Demjanjuk trial
January 12, 2010The trial of John Demjanjuk has resumed in Munich with defense lawyer Ulrich Busch making a new attempt to halt the trial of 89-year-old. Busch said he wanted to examine further files and documents from the US, Israel, Ukraine and the Czech Republic.
Busch also wanted the co-plaintiffs and their lawyers to be excluded from the trial. In German law, people who have been affected by a crime may be represented as co-plaintiffs. In this case, they are mainly family members of those who died at Sobibor.
Presiding judge Ralph Alt, however, said all co-plaintiffs had been approved by the court. "I don't see how I now should reverse this," Alt said.
The trial had been suspended for three weeks on December 22. On Tuesday, the court began hearing experts testifying on the Nazi death camp system. Historian Dieter Pohl of Munich University was called to describe the Nazi's systematic murder regime.
As on previous days, Demjanjuk was wheeled into the courtroom and followed the proceedings lying on a bed.
He is accused of having assisted in the murders of at least 27,900 people at the Sobibor concentration camp in occupied Poland between March and September of 1943.
Prosecutors argue that Demjanjuk became one of the most enthusiastic participants in that camp's policy of mass murder.
Demjanjuk denies having worked at Sobibor
John Demjanjuk was born in Ukraine and fought in the Soviet Red Army against Nazi Germany. After being captured by the Germans he was recruited as a camp guard.

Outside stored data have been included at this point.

Computed values

| Formula | Symmetry | Case | Theory | Remark | Substitution energy [eV] |
|---|---|---|---|---|---|
| cubic SrTiO3 | Pm-3m | Ta substituting for Ti, 1 in 7 | MACE-MPA-0 (machine-learned potential) | - | 0.01 |
| ordered Sn₀.₅Ge₀.₅O | P4/nmm | substitutional nitrogen on the oxygen site (next to 4 Ge), on 1 of 16 sublattice sites | rVV10 | - | 3.62 |
| tantalum tungsten molybdenum nitride TaW₂MoN₄ | P3̄m1 | substitutional vanadium on the tantalum site, on 1 of 4 sublattice sites | r2SCAN+rVV10 | doubtful: it includes the strain energy of another functional's geometry | -0.45 |
| Sn₃SSe₅ | P3m1 | substitutional iodine on the sulfur site, on 1 of 4 sublattice sites | DFT (LDA) | doubtful: it includes the strain energy of another functional's geometry | -0.18 |
| intermetallic MgGa₃ | P6₃/mmc | substitutional lead on the magnesium site, on 1 of 6 sublattice sites | PET-MAD-S 1.6 (machine-learned potential) | doubtful: it relaxed to a cell whose proportions differ from the given one's by over 8% | 0.74 |
| Ge5Si3 | Cm | Al substituting for Ge (site 3 of 5), 1 in 20 | DFT-PBE | doubtful | 0.38 |
| SnSi₂N₄ | P2₁/m | substitutional boron on the silicon site (site 2 of 2), on 1 of 8 sublattice sites | PBEsol+D3(BJ) | doubtful: it includes the strain energy of another functional's geometry | 2.68 |
| MgAl3B8 | P6/mmm | Pb substituting for Mg, 1 in 4 | optB86b-vdW | doubtful: it includes the strain energy of another functional's geometry | 4.13 |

Among the prosecution's evidence is an identity card which appears to show that Demjanjuk worked at Sobibor. He acknowledges having worked at other camps but claims he was never at the Sobibor death camp.
After the war, Demjanjuk emigrated to the United States and lived there until being extradited to Germany in May 2009. His defense lawyers had tried to avoid extradition on the grounds that Demjanjuk was too ill to stand trial.
If convicted of being an accessory to murder, he could be sentenced to up to 15 years in prison.
The case is expected to be the last major Nazi-era war crimes trial in Germany.
Prosecutors say that up to 250,000 Jews died at the Sobibor camp where as many as 150 Soviet prisoners were employed as guards.